The police have found their ‘head’ at long last, but they’ve lost face. Their much-publicised manhunt for IGP Deshabandu Tennakoon came a cropper. Having been in hiding for 20 days, he surrendered to the Matara Magistrate’s court yesterday and was remanded.

The government sought to save face by claiming, in Parliament, yesterday that Tennakoon had surrendered while a CID team was in Matara to obtain a court order to freeze his assets. It also said the CID had conducted a thorough search of his house the previous day and taken into custody a large number of bottles of liquor, a small firearm, and two mobile phones. It would have the public believe that such actions scared Tennakoon into giving himself up. However, there is reason to believe that Tennakoon surrendered because his last-ditch attempt to have the arrest warrant for him stayed by the Court of Appeal failed.

It is now up to the CID to ascertain from Tennakoon where he was hiding and who helped him evade arrest for almost three weeks. The act of aiding and abetting the evasion of arrest is a punishable offence, as is public knowledge. The police are known to arrest the family members of the suspects they fail to arrest. One may recall that they took into custody the mother and another family member of Ishara Sewwandi, an accomplice of the killer of Gannemulle Sanjeewa. Acting on a tip-off, they arrested the shooter within a few hours of the incident, but Sewwandi has been on the run since 19 Feb., and the search for her has drawn a blank.
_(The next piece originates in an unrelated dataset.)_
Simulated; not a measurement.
{"formula": "K2BiInBr6", "space_group": "R3", "property": "refractive index and optical absorption", "method": {"name": "r²SCAN with spin–orbit coupling, by independent particles, with the shift that would give HSE06's gap without the coupling, and without excitons, local fields or phonons", "program": "dft", "known_error": "In our tests it missed 15 measured gaps of compounds of Tl, Pb or Bi by 0.4 eV on average, mostly too low, and eight refractive indices were 4% too high."}, "notes": ["Each transition is smeared by 0.1 eV, which limits how well an onset is placed.", "The remaining notes are on the crystal's structure and ground state.", "Without spin–orbit coupling, the gap in r²SCAN+rVV10 of a compound of Pb, Bi or Po can be far wider than the real one, as it is in PbTe and Bi₂Te₃.", "With spin–orbit coupling a gap in r²SCAN+rVV10 is usually too narrow, so it needn't be nearer the real one than the gap without."], "structure": {"cell": {"a": 8.025, "c": 20.259}, "sites": [["K", "3a", 0, 0, 0], ["K", "3a", 0, 0, 0.4886], ["Bi", "3a", 0, 0, 0.6995], ["In", "3a", 0, 0, 0.2068], ["Br", "9b", 0.0086, 0.3946, 0.4423], ["Br", "9b", 0.0653, 0.6941, 0.2791]], "relaxed_in": "r²SCAN+rVV10", "starting_structure": "a calculated one from the Alexandria database"}, "values": {"refractive_index_at_long_wavelengths": 2.22, "electronic_permittivity": 4.94, "refractive_index_at_589_nm": 2.46, "refractive_index_at_589_nm_by_polarisation": {"across c": 2.43, "along c": 2.53}, "birefringence_at_long_wavelengths": 0.009, "birefringence_at_589_nm": 0.105, "abbe_number": null, "onset_of_direct_absorption_at_1_per_μm_eV": 1.27, "onset_above_band_gap_eV": 0.07, "onset_of_direct_absorption_at_10_per_μm_eV": 1.93, "direct_absorption_at_589_nm_per_μm": 17, "efficiency_of_an_ideal_solar_cell_0.5_μm_thick_by_direct_absorption_percent": 30.2}, "ground_state": {"method": "r²SCAN+rVV10", "program": "dft", "energy_above_hull_meV_per_atom": 71, "magnetic_order": "none"}, "notes_on_the_results": {"notes": ["Every transition is moved up by 0.30 eV, which without the coupling would make the least direct gap 2.21 eV, as in HSE06. The coupling narrows r²SCAN's least direct gap by 1.01 eV, to 0.90 eV, which the shift makes 1.20 eV. It narrows r²SCAN's band gap by 1.02 eV, and the same change turns the 2.21 eV in HSE06 into 1.20 eV.", "All polarisations reach 1 per μm together, at 1.27 eV.", "Up to 8 eV, the mean ε₂, smoothed by 0.1 eV, has peaks of 4.0 at 2.3 eV, 4.3 at 3.6 eV and 4.2 at 5.6 eV.", "Light of 589 nm lies above the direct gap, so the index there is the real part of a complex one, which we haven't tested and which can change fast with the wavelength. The mean index doesn't rise from 656 nm to 486, where it is 2.75 and 1.67, so it has no Abbe number.", "Sunlight (AM1.5G) offers 40.2 mA/cm² above the band gap of 1.20 eV, of which a film 500 nm thick on a mirror, with no reflection at its front, absorbs 36.5. With only the radiative loss of a perfect absorber with that gap, a film's efficiency would be 30.2%.", "Without the coupling, by the same functional and shift, absorption would reach 1 per μm at 2.24 eV, which is 0.03 eV above its band gap of 2.21 eV; the spread between polarisations would be 0.11 eV; the index at 589 nm would be 2.41; a film's efficiency would be 17.4%."]}, "run_times": {"this_property": ["r²SCAN single point, 2 runs (10 atoms): 8 s (3×3×3 k-mesh) and 26 s (5×5×5 k-mesh) on 4 vCPUs (Intel Xeon).", "r²SCAN single point with band energies, 2 runs (10 atoms, 3×3×3 k-mesh): 10 s (bands at 3 k-points) and 34 s (bands at 43 k-points) on 4 vCPUs (Intel Xeon).", "HSE06 single point with band energies (10 atoms, 3×3×3 k-mesh, bands at 1 k-point): 23 s on 16 vCPUs (Intel Xeon).", "r²SCAN+SOC single point with band energies (10 atoms, 3×3×3 k-mesh, with a search for the band edges over many further k-points): 14 s on 16 vCPUs (Intel Xeon).", "r²SCAN+SOC single point with independent-particle optics (10 atoms, 5×5×5 k-mesh, 10×10×10 k-mesh for the optics, 216 bands): 7.2 min on 16 vCPUs (Intel Xeon).", "r²SCAN single point with independent-particle optics (10 atoms, 5×5×5 k-mesh, 10×10×10 k-mesh for the optics, 108 bands): 1.9 min on 16 vCPUs (Intel Xeon).", "r²SCAN single point with independent-particle optics (10 atoms, 4×4×4 k-mesh, 108 bands, k·p interpolation between the k-points): 73 s on 4 vCPUs (Intel Xeon).", "Together these used 2.8 vCPU-hours."]}}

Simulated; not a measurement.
{"formula": "MgNb2O6", "space_group": "P4_2/mnm", "property": "surface energy and band edges", "of": {"face": "(1 1 0)", "termination": "2 O, with O at 0.08 Å beneath it as cut"}, "method": {"name": "r²SCAN on a slab, with HSE06 for the band edges that are marked so", "program": "dft", "known_error": "In our tests on ten faces, ionisation energies were on average 0.4 eV off in HSE06 and 0.8 in r²SCAN, and up to 1.1 and 1.7 too low (MgO), and seven faces' affinities 0.3 and 0.4 eV off on average, and up to 0.9 and 1.2; the surface energy is untested."}, "notes": ["The cut breaks 6.5 Nb–O (1.99 Å) and 3.3 Mg–O (2.08 Å) bonds per nm², for the two new faces together.", "The slab is bare and stoichiometric. A learned potential (PET-OMat) chose its cut and starting positions, from which r²SCAN relaxed it, with its middle held. A reconstruction may have been missed.", "The remaining notes are on the crystal's structure and ground state.", "The gap in r²SCAN is typically 20 to 30% too narrow, by our tests."], "caution": "Some of these results are doubtful; see the notes after them.", "structure": {"cell": {"a": 4.728, "c": 9.184}, "sites": [["Mg", "2a", 0, 0, 0], ["Nb", "4e", 0, 0, 0.3322], ["O", "4f", 0.3107, 0.3107, 0], ["O", "8j", 0.298, 0.298, 0.3247]], "relaxed_in": "r²SCAN", "starting_structure": "a guess, made by putting other elements into another crystal's structure, and relaxing or resizing it with learned potentials", "slab": {"atoms": 108, "thickness_A": 20.1, "surface_cell": {"a": 6.69, "b": 9.18, "gamma": 90.0}}}, "values": {"surface_energy_J_per_m2": 0.91, "ionisation_energy_eV": 7.58, "electron_affinity_eV": 4.96, "ionisation_energy_hse06_eV": 8.34, "electron_affinity_hse06_eV": 4.76, "gap_at_face_eV": 2.62, "tensile_surface_stress_averaged_over_directions_N_per_m": 0.5, "outer_atoms_move_out_from_slab_middle_A": {"O": -0.04}}, "ground_state": {"method": "r²SCAN", "program": "dft", "energy_above_hull_meV_per_atom": 36, "magnetic_order": "none"}, "notes_on_the_results": {"notes": ["The surface energy isn't converged with thickness: a thinner slab gives 1.03 J/m².", "Relaxed in a learned potential, the crystal itself gains a little by distorting, which may have lowered this surface energy by up to 0.09 J/m².", "The remaining notes are on the crystal's structure and ground state.", "The crystal lies 36 meV per atom above another structure of this formula, a measured one (COD 9012222) in space group Pbcn."]}, "run_times": {"this_property": ["The learned potential PET-OMat, first guess at the structure, which DFT may not use (18 atoms): 8 s on 4 vCPUs (AMD EPYC).", "The learned potential PET-OMat, screening and relaxations of candidate slabs, 3 runs (at most 128 atoms): from 65 s (1 face) to 8.6 min (13 faces) on 16 vCPUs (AMD EPYC), summing to 12 min.", "r²SCAN relaxation in a fixed cell, 6 runs (cell with vacuum): from 25 s (54 atoms, 8 k-points, 7 steps) to 82 s (108 atoms, 8 k-points, 10 steps) on 16 vCPUs (AMD EPYC), summing to 4.3 min.", "r²SCAN single point, 7 runs (cell with vacuum): from 14 s (72 atoms, 6 k-points) to 44 s (108 atoms, 15 k-points) on 16 vCPUs (AMD EPYC), summing to 2.9 min.", "r²SCAN single point, 5 runs: from 12 s (18 atoms, 72 k-points) to 34 s (54 atoms, 6 k-points, cell with vacuum) on 4 vCPUs (AMD EPYC), summing to 99 s.", "r²SCAN single point with band energies, 3 runs (cell with vacuum): from 56 s (108 atoms, 9 k-points, bands at 14 k-points) to 2.0 min (90 atoms, 15 k-points, bands at 18 k-points) on 16 vCPUs (AMD EPYC), summing to 4.3 min.", "r²SCAN single point with band energies (18 atoms, 75 k-points, bands at 1 k-point): 8 s on 4 vCPUs (AMD EPYC).", "HSE06 single point with band energies (18 atoms, 75 k-points, bands at 1 k-point): 15 s on 16 vCPUs (AMD EPYC).", "HSE06 single point, 3 runs (cell with vacuum): from 82 s (54 atoms, 6 k-points) to 99 s (72 atoms, 4 k-points) on 16 vCPUs (AMD EPYC), summing to 4.7 min.", "Together these used 7.8 vCPU-hours.", "These runs were for 3 cuts of its faces together."]}}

Tennakoon’s illegal behaviour has been a black mark on the police, who have also blotted their copybook by failing to arrest him. How can they be expected to catch the masterminds behind serious crimes, such as terror attacks?

In 2024, the then President Ranil Wickremesinghe appointed Tennakoon IGP amidst protests. His action made the SLPP-UNP government even more unpopular, and it is believed that the previous administration launched Operation Yukthiya against the underworld in a bid to shore up its crumbling image and justify Tennakoon’s appointment as IGP. There were many complaints of police excesses and fundamental rights violations during that operation. However, there was a pressing need for an all-out effort to neutralise the criminal gangs engaged in drug trafficking, contract killing, armed robberies, etc., but Yukthiya became a kind of political circus. There has been a steep rise in underworld activities since last year’s regime change. Hardly a day passes without a fatal shooting somewhere, but the police are doing precious little to stem the crime wave.

Tennakoon should not have been appointed IGP, but the previous regime needed someone who was willing to do its bidding unquestioningly. There were serious allegations against him including wrongful arrests, obstructing police investigations, failure to prevent the Easter Sunday terror attacks, threatening journalists, and attacking protesters. Above all, in December 2023, the Supreme Court, in a historic judgement, held Tennakoon responsible for torture. Not even that apex court judgement deterred the SLPP-UNP government from making Tennakoon the police chief.

There are lessons that the current police top brass should learn from their predecessors’ mistakes, especially those of Tennakoon. Unless they refrain from compromising their professional integrity to commit excesses and/or do politicians’ dirty work, they, too, will face the same fate as Tennakoon.